Bernie Madoff in a police interview after admitting the largest financial fraud in history
Bernie Madoff in a police interview after admitting the largest financial fraud in history

Bernie Madoff: The Monster of Wall Street, Netflix

YOU might think ‘monster’ is a bit strong for someone convicted of a financial crime.

Monster evokes serial killer, child abuser and war criminal, but after Netflix’s excellent four-part, forensic dissection of Bernie Madoff, it seems fitting.

Madoff was a big deal on Wall Street, itself the centre of the world’s financial system.

He was three-times chair of the Nasdaq stock exchange and regarded as a statesman of the Street.

He was a market-maker (a middle-man between buyer and seller) who processed, at one point, around 7 per cent of the trade on the New York Stock Exchange.

He had spent decades in the business and by continuing to buy unwanted stock (and therefore keep the market functioning) after the 1987 Black Monday crash his reputation soared further.

He was seen as “a man of his word” when other market-makers refused to pick up the phone.

In Florida, where he wintered and did a lot of his business in the uber-exclusive Palm Beach Country Club, “he was the God”.

But secretly he was a “financial sociopath and a serial financial killer,” who was responsible for the largest financial fraud in history.

Two questions arise: what did he do and how did he get away with it?

His fraud was not complicated. It was a classic Ponzi scheme.

He took money in, promising to invest it, and faked the returns on paper. The consistent (made up) double-digit returns attracted more money and the Ponzi scheme grew and grew.

If someone wanted out he paid them from incoming money, but not a lot of people wanted to take their money away from this apparent genius investor.

If you questioned the returns or sought proof of stock purchases, the standard Madoff bluff was to say that he didn’t have time to explain himself to a mere single investor and that he would simply wire their money back if they were unhappy. Most told him not to.

But Madoff’s scam got so large over decades of fake investment that he had to set up two operations. On the 19th floor of the Lipstick Building in New York was the professional market-maker business.

It was pristine, branded and calm.

Two floors below was the ‘investment’ arm where the Ponzi scheme was run from. It was grimy, used old mainframe computers and its client statements were printed on an ancient dot-matrix printer.

The staff had been hired from lowly positions, were earning many multiples of what they ever expected and were uber loyal.

By this point Madoff was into deep-fake. His team in “the cage” were manually creating millions of sham trades to fool investors and regulators.

But there were lost opportunities to catch up him and prevent the $64 billion crime.

In 1992 the Securities Exchange Committee (SEC), the financial police, were alerted to a brochure from a Madoff-connected investment firm promising “100% guaranteed” returns.

They investigated, found no fraud but ordered the $440m in the fund be returned to investors.

And so he continued to steal money from people, the rich and the not so rich.
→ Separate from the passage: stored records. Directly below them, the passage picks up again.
Mo 4.443 7.339 13.21
Mo 7.92 19.83 13.168
Mo 8.851 15.295 13.404
Al 3.564 20.683 13.377
Mo 2.678 -3.424 13.519
Mo 6.189 9.069 13.471
Al 3.57 9.938 13.588
Mo 7.953 10.792 13.77
Mo 0.917 -1.708 13.883
Mo 5.277 4.495 13.915
Al 3.529 -0.852 14.049
Mo 2.717 12.501 14.083
Mo 6.15 -0.004 14.24
Mo 5.326 18.718 14.169
Al 7.083 13.353 14.255
Mo 4.465 14.196 14.433
Mo 1.822 7.951 14.539
Mo 4.401 1.705 14.603
Al 7.027 2.548 14.795
Mo 6.206 15.903 14.827
Mo 5.296 -2.81 14.92
Mo 2.657 3.399 14.958
Al 3.574 16.755 15.018
Mo 5.332 11.398 15.147
Mo 7.942 17.618 15.198
Mo 7.911 5.118 15.293
Al 3.55 5.976 15.458
Mo 1.788 0.61 15.645
Mo 6.18 6.839 15.604
Mo 9.68 19.33 15.566
Al 3.559 -4.781 15.746
Mo 8.827 14.804 15.847
Mo 0.936 -3.915 15.926
Mo 4.436 8.575 15.888
Al 7.066 9.438 16.034
Mo 2.704 10.297 16.199
Mo 2.674 -2.204 16.294
Mo 5.284 4.017 16.345
Al 7.041 -1.34 16.474
Mo 7.959 12.016 16.534
Mo 5.32 18.225 16.572
Mo 4.41 -0.488 16.665
Al 3.589 12.867 16.697
Mo 6.215 13.71 16.889
Mo 8.794 7.463 16.953
Mo 6.151 1.218 17.059
Al 3.533 2.062 17.237
Mo 5.289 -3.303 17.324
Mo 4.465 15.419 17.252
Mo 7.899 2.913 17.409
Al 7.086 16.266 17.443
Mo 5.338 10.92 17.577
Mo 9.699 17.123 17.609
Mo 2.662 4.622 17.722
Al 7.045 5.477 17.904
Mo 4.426 6.346 18.021
Mo 7.938 18.839 17.973
Al 7.051 -5.268 18.115
Mo 1.764 0.119 18.088
Mo 2.695 -4.415 18.324
Mo 6.173 8.076 18.282
Mo 8.847 14.325 18.288
Al 3.577 8.955 18.452
Mo 7.96 9.828 18.602
Mo 0.92 -2.699 18.682
Mo 5.281 3.51 18.808
Al 3.529 -1.833 18.891
Mo 2.722 11.541 18.95
Mo 5.331 17.746 18.976
Mo 6.143 -0.972 19.066
Al 7.1 12.381 19.169
Mo 4.486 13.239 19.32
Mo 8.818 6.96 19.384
Mo 4.397 0.718 19.499
Al 7.018 1.568 19.743
Mo 6.24 14.928 19.699
Mo 5.269 -3.835 19.752
Mo 2.634 2.409 19.848
Al 3.604 15.784 19.863
Mo 5.344 10.441 20.026
Mo 7.962 16.636 20.065
Mo 7.883 4.124 20.26
Al 3.525 5.006 20.288
Mo 9.695 18.338 20.328
Mo 6.143 5.808 20.465
Al 3.578 -5.777 20.587
Mo 0.93 -4.903 20.643
Mo 1.775 -0.385 20.552
Mo 4.396 7.596 20.722
Al 7.052 8.484 20.712
Mo 8.862 13.858 20.753
Mo 2.726 9.332 21.018
Mo 2.658 -3.191 21.08
Al 6.985 -2.287 21.172
Mo 5.249 3.04 21.272
Mo 7.995 11.091 21.427
Mo 5.4 17.239 21.382
Mo 4.354 -1.498 21.504
Al 3.618 11.914 21.524
Mo 8.688 6.464 21.821
Mo 6.267 12.733 21.843
Mo 6.15 0.2 21.973
Al 3.502 1.006 22.132
Mo 4.536 14.472 22.114
Mo 5.188 -4.328 22.247
Mo 2.758 3.539 22.432
Al 7.191 15.279 22.39
Mo 7.859 1.948 22.469
Mo 5.458 9.987 22.475
Mo 9.75 16.192 22.471
Al 6.101 7.174 22.706
Al 7.087 -6.236 22.763
Mo 7.984 17.917 22.913
Mo 4.117 5.468 22.96
Mo 2.657 -5.423 23.147
Mo 0.862 -3.683 23.13
Mo 1.64 -0.867 23.114
Mo 8.096 8.962 23.051
Mo 8.893 13.363 23.228
Mo 6.634 4.501 23.349
Mo 3.65 7.96 23.619
Mo 5.963 -2.144 23.678
Al 3.283 -2.85 23.787
Al 5.359 2.027 23.846
Mo 3.011 10.548 23.817
Mo 5.483 16.662 23.764
Mo 4.44 12.504 24.027
Mo 4.319 -0.413 24.315
Mo 8.026 6.561 24.343
Mo 7.58 11.34 24.569
Mo 6.215 8.898 24.739
Al 3.598 14.922 24.697
Mo 2.629 1.489 24.763
Al 1.911 4.065 24.76
Mo 6.319 13.958 24.755
Mo 6.987 -7.474 24.99
Al 5.407 6.396 25.13
Mo 8.007 16.063 25.108
Mo 7.013 -4.942 25.158
Mo 7.103 0.09 25.38
Mo 4.582 3.934 25.434
Mo 7.511 -2.42 25.515
Mo 2.806 -6.379 25.632
Al 8.843 8.84 25.584
Mo 4.549 -3.896 25.866
Al 5.297 11.126 25.939
Mo 7.084 2.501 26.019
Mo 2.802 6.304 25.972
Al 8.789 13.55 25.975
Mo 2.771 -1.267 26.212
Al 5.428 16.069 26.344
Mo 4.439 8.652 26.38
Al 5.284 -6.447 26.617
Mo 4.481 1.223 26.586
Mo 7.132 4.91 26.588
Mo 9.615 11.131 26.599
Mo 4.534 13.529 26.849
Al 2.001 -4.039 26.873
Al 5.383 -1.443 26.988
Mo 7.101 7.344 27.03
Mo 9.704 15.945 27.146
Mo 2.786 3.593 27.188
Mo 7.084 9.783 27.404
Mo 1.031 -6.544 27.454
Al 1.882 1.005 27.457
Mo 7.092 12.217 27.643
Mo 6.244 -4.034 27.73
Mo 4.511 5.989 27.684
Mo 7.114 14.632 27.893
Mo 8.048 -1.555 28.034
Al 5.378 3.42 28.034
Mo 2.713 8.43 28.096
Mo 3.634 -7.893 28.171
Mo 6.267 0.854 28.351
Mo 4.419 10.865 28.383
Mo 3.649 -5.407 28.458
Al 8.858 5.857 28.525
Mo 9.731 13.307 28.585
Mo 3.669 -2.913 28.697
Mo 7.991 3.277 28.879
Al 5.35 8.301 28.935
Mo 4.488 15.76 28.892
Mo 3.657 -0.463 29.046
Mo 6.262 -6.761 29.172
Al 8.834 10.757 29.24
Mo 1.035 -4.295 29.438
Mo 6.237 5.73 29.399
Mo 3.613 1.959 29.506
Al 5.337 13.2 29.487
Mo 6.251 -1.822 29.715
Mo 7.966 8.175 29.795
Al 8.872 15.644 29.765
Al 1.893 -6.878 30.04
Mo 3.631 4.39 29.999
Mo 8.011 0.626 30.122
Mo 6.212 10.639 30.086
Al 5.399 -4.404 30.312
Mo 7.974 13.091 30.342
Mo 3.603 6.822 30.454
Al 1.893 -1.95 30.604
Mo 6.247 3.06 30.625
Mo 6.249 15.531 30.616
Mo 3.59 9.27 30.797
Mo 4.51 -6.988 30.9
Al 5.395 0.497 30.986
Mo 7.982 5.491 31.122
Mo 3.601 11.732 31.092
Mo 2.778 -4.527 31.163
Mo 3.607 14.186 31.355
Mo 4.518 -2.068 31.467

A form of the boundary (86 Al and 258 Mo atoms), relaxed in r2SCAN:
344
Lattice="6.9949 0 0.0025 3.4975 24.9768 0.0015 -2.6291 4.0707 30.1719" pbc="T T T"
Mo 6.184 5.026 0.001
Al 5.246 12.488 0
Mo 4.319 19.951 0
Mo 3.499 1.227 0.23
Mo 7.932 7.474 0.313
Al 8.698 14.935 0.288
Mo 9.593 22.405 0.4
Mo 6.162 9.925 0.584
Al 5.183 17.38 0.553
Mo 3.539 3.679 0.663
Mo 4.374 24.867 0.847
Mo 7.875 12.364 0.874
Al 8.7 19.831 0.863
Mo 3.556 6.119 1.025
Mo 6.077 14.815 1.169
Al 5.213 22.28 1.247
Mo 6.146 2.344 1.327
Mo 3.542 8.566 1.325
Mo 7.806 17.263 1.435
Mo 3.526 11.02 1.609
Mo 6.063 19.702 1.733
Al 8.742 24.742 1.702
Mo 0.923 4.776 1.751
Mo 3.479 13.474 1.889
Mo 6.192 7.198 2.068
Mo 7.838 22.165 2.088
Al 1.78 2.22 2.174
Mo 3.446 15.916 2.176
Mo 7.917 9.659 2.325
Mo 3.426 18.355 2.453
Mo 6.104 24.619 2.535
Al 5.287 4.646 2.617
Mo 6.132 12.137 2.614
Mo 3.456 20.808 2.769
Al 1.833 7.071 2.946
Mo 7.831 14.571 2.915
Mo 4.37 2.078 3.024
Al 5.315 9.549 3.185
Mo 6.034 17.01 3.172
Mo 3.491 23.269 3.162
Mo 7.793 19.458 3.444
Mo 2.694 4.491 3.528
Al 1.763 12.004 3.498
Mo 0.01 0.75 3.624
Mo 4.452 6.962 3.834
Al 5.194 14.448 3.804
Mo 6.094 21.919 3.807
Mo 2.695 9.426 4.04
Mo 0.066 3.183 4.124
Al 8.64 16.9 4.058
Mo 7.848 24.361 4.229
Al 5.153 19.345 4.318
Mo 4.404 11.886 4.358
Mo 7.09 5.59 4.539
Al 8.707 21.801 4.608
Mo 2.56 14.344 4.683
Mo 2.578 1.824 4.794
Mo 7.06 8.059 4.798
Mo 4.277 16.774 4.936
Mo 7.05 10.537 5.077
Al 5.261 24.262 5.054
Mo 2.495 19.238 5.198
Mo 4.536 4.245 5.287
Mo 7.011 13.017 5.398
Al 5.262 1.6 5.469
Mo 4.348 21.71 5.505
Mo 2.705 6.633 5.604
Mo 6.879 15.462 5.688
Mo 4.45 9.16 5.764
Mo 9.656 24.076 5.836
Mo 6.834 17.913 5.934
Mo 2.699 11.679 6.11
Mo 6.941 20.398 6.117
Al 1.825 4.006 6.163
Al 5.419 6.586 6.475
Mo 4.329 14.102 6.46
Al 1.852 9.066 6.562
Mo 2.44 16.63 6.649
Mo 7.072 22.906 6.617
Mo 0.672 1.411 6.704
Al 5.338 11.605 6.942
Mo 4.196 18.981 6.886
Mo 2.548 21.621 7.199
Mo 6.66 25.459 7.216
Al 1.715 14.06 7.371
Mo 6.39 4.131 7.519
Mo 6.193 8.978 7.501
Al 4.613 23.831 7.483
Mo 1.034 6.28 7.603
Mo 4.484 2.569 7.668
Al 4.904 16.395 7.666
Al 3.679 5.074 7.844
Mo 0.977 11.402 7.793
Al 8.407 19.118 7.827
Mo 5.407 21.38 7.985
Mo 3.512 7.617 8.196
Mo 7.511 16.571 8.239
Mo 6.115 13.981 8.307
Mo 9.112 24.604 8.325
Mo 3.71 10.04 8.457
Mo 5.784 18.691 8.737
Mo 2.081 3.052 8.799
Mo 3.606 12.496 8.926
Mo 1.025 8.653 9.006
Mo 5.678 6.565 9.303
Mo 2.899 17.594 9.327
Mo 3.334 20.201 9.266
Mo 8.253 21.863 9.326
Mo 6.169 11.126 9.507
Mo 6.512 23.605 9.523
Mo 3.178 14.879 9.65
Al 3.83 22.786 9.591
Mo 4.754 25.386 9.698
Mo -0.504 2.087 9.845
Al 1.16 13.012 9.931
Al 7.379 26.175 9.885
Mo 4.767 3.833 10.177
Al 0.406 4.693 10.204
Mo 2.027 10.486 10.356
Mo 5.769 20.926 10.392
Mo 3.024 5.554 10.473
Al 7.541 15.44 10.455
Mo 5.05 16.377 10.454
Al 3.856 8.203 10.912
Mo 9.122 24.298 10.862
Mo 1.263 7.232 11.024
Mo 5.606 13.54 10.963
Mo 6.793 18.034 11.017
Mo 2.122 2.745 11.308
Mo 6.481 9.016 11.327
Al 4.19 18.896 11.264
Mo 8.448 19.765 11.331
Mo 4.695 10.765 11.6
Mo 2.335 17.003 11.834
Mo 3.123 21.485 11.773
Mo 5.636 6.177 11.855
Al 7.507 22.376 11.876
Al 7.297 11.629 11.969
Mo 3.023 12.517 11.992
Mo 4.85 23.221 12.024
Mo 6.551 24.944 12.232
Al 3.916 25.795 12.31
Mo 1.335 14.167 12.538
Mo 8.289 26.642 12.455
Al 3.96 15.041 12.591
Mo -0.468 3.384 12.67
Mo 2.099 9.632 12.678
Al 3.886 4.224 12.811
Mo 5.794 20.428 12.77
Mo 6.604 15.871 12.946
Mo 1.268 5.074 12.966
Mo 3.026 6.792 13.273
Mo 4.898 17.567 13.369
Mo 2.221 23.856 13.359
Al 0.349 7.64 13.529
Mo 5.645 13.099 13.464
Mo 4.73 8.52 13.637
Al 7.537 18.447 13.552
Mo 3.158 19.308 13.747
Mo 2.181 2.266 13.843
Mo 6.485 10.233 14.067
Mo 8.381 21.02 14.111
Al 3.887 11.122 14.202
Mo 5.644 5.669 14.35
Mo 2.266 16.479 14.28
Al 3.989 21.895 14.316
Mo 6.599 22.749 14.435
Mo 1.274 11.969 14.466
Mo 4.829 24.474 14.71
Mo 3.062 13.685 14.889
Al 7.446 25.31 14.857
Mo 2.127 9.142 15.042
Mo 3.066 26.15 14.973
Al 0.44 14.524 15.086
Mo 5.747 19.906 15.131
Mo 4.808 2.898 15.2
Al 0.428 3.738 15.316
Mo 4.812 15.363 15.283
Mo 3.045 4.574 15.463
Mo 1.275 6.298 15.737
Mo 6.6 17.078 15.707
Mo 2.23 23.379 15.823
Al 3.885 7.153 15.857
Mo 5.608 12.569 15.893
Al 3.987 17.926 15.971
Mo -0.507 8.027 16.062
Mo 1.389 18.815 16.105
Mo 5.694 26.782 16.329
Mo 4.716 9.74 16.425
Mo 3.144 20.528 16.536
Al 0.337 10.601 16.621
Al 7.525 21.408 16.644
Mo 2.229 15.949 16.709
Mo 5.653 5.192 16.814
Mo 2.976 11.481 16.803
Mo 4.849 22.256 16.9
Mo 1.271 13.177 17.226
Mo 6.606 23.974 17.207
Mo 2.081 8.62 17.403
Al 3.988 24.824 17.361
Mo 5.775 19.416 17.494
Mo 8.342 25.663 17.503
Al 3.914 14.007 17.581
Mo 6.539 14.881 17.635
Mo -0.414 2.406 17.718
Al 3.958 3.253 17.863
Mo 1.323 4.104 17.94
Mo 3.024 5.827 18.149
Mo 4.851 16.531 18.181
Al 0.577 17.419 18.204
Al 0.367 6.672 18.297
Mo 5.539 12.045 18.339
Mo 2.238 22.871 18.317
Mo 4.751 7.563 18.4
Mo 3.179 18.283 18.572
Mo -0.574 9.283 18.842
Mo 1.393 20.032 18.846
Al 3.684 10.151 18.909
Mo 5.753 26.303 18.865
Mo 6.611 21.816 19.149
Mo 1.081 11.014 19.155
Mo 2.268 15.508 19.209
Mo -1.248 4.75 19.311
Al 4.018 20.845 19.26
Mo 2.825 12.67 19.719
Al 0.333 13.608 19.718
Mo 4.85 23.494 19.7
Mo 2.105 8.121 19.78
Mo 5.847 18.562 19.817
Al 7.468 24.355 19.969
Mo 3.107 25.215 19.995
Al 6.714 16.035 20.242
Al 0.496 2.873 20.288
Mo 8.378 26.961 20.328
Mo 3.12 3.662 20.475
Mo 4.696 14.168 20.523
Al 4.045 6.262 20.582
Mo 1.363 5.443 20.65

When the world’s financial system came close to collapse 16 years later in 2008, Madoff was unable to pay clients who wanted to cash out and the Ponzi had finally collapsed.

Now 70, he knew the game was up and admitted the fraud.

His police interview tapes, where he explains what he did, form the basis of the documentary.

He was sentenced to 150 years and died in prison in 2021.

It’s another excellent series from Netflix, but perhaps now is the time for the media monolith to move beyond explanations of the sins of the past and investigate the wrongdoing of the present.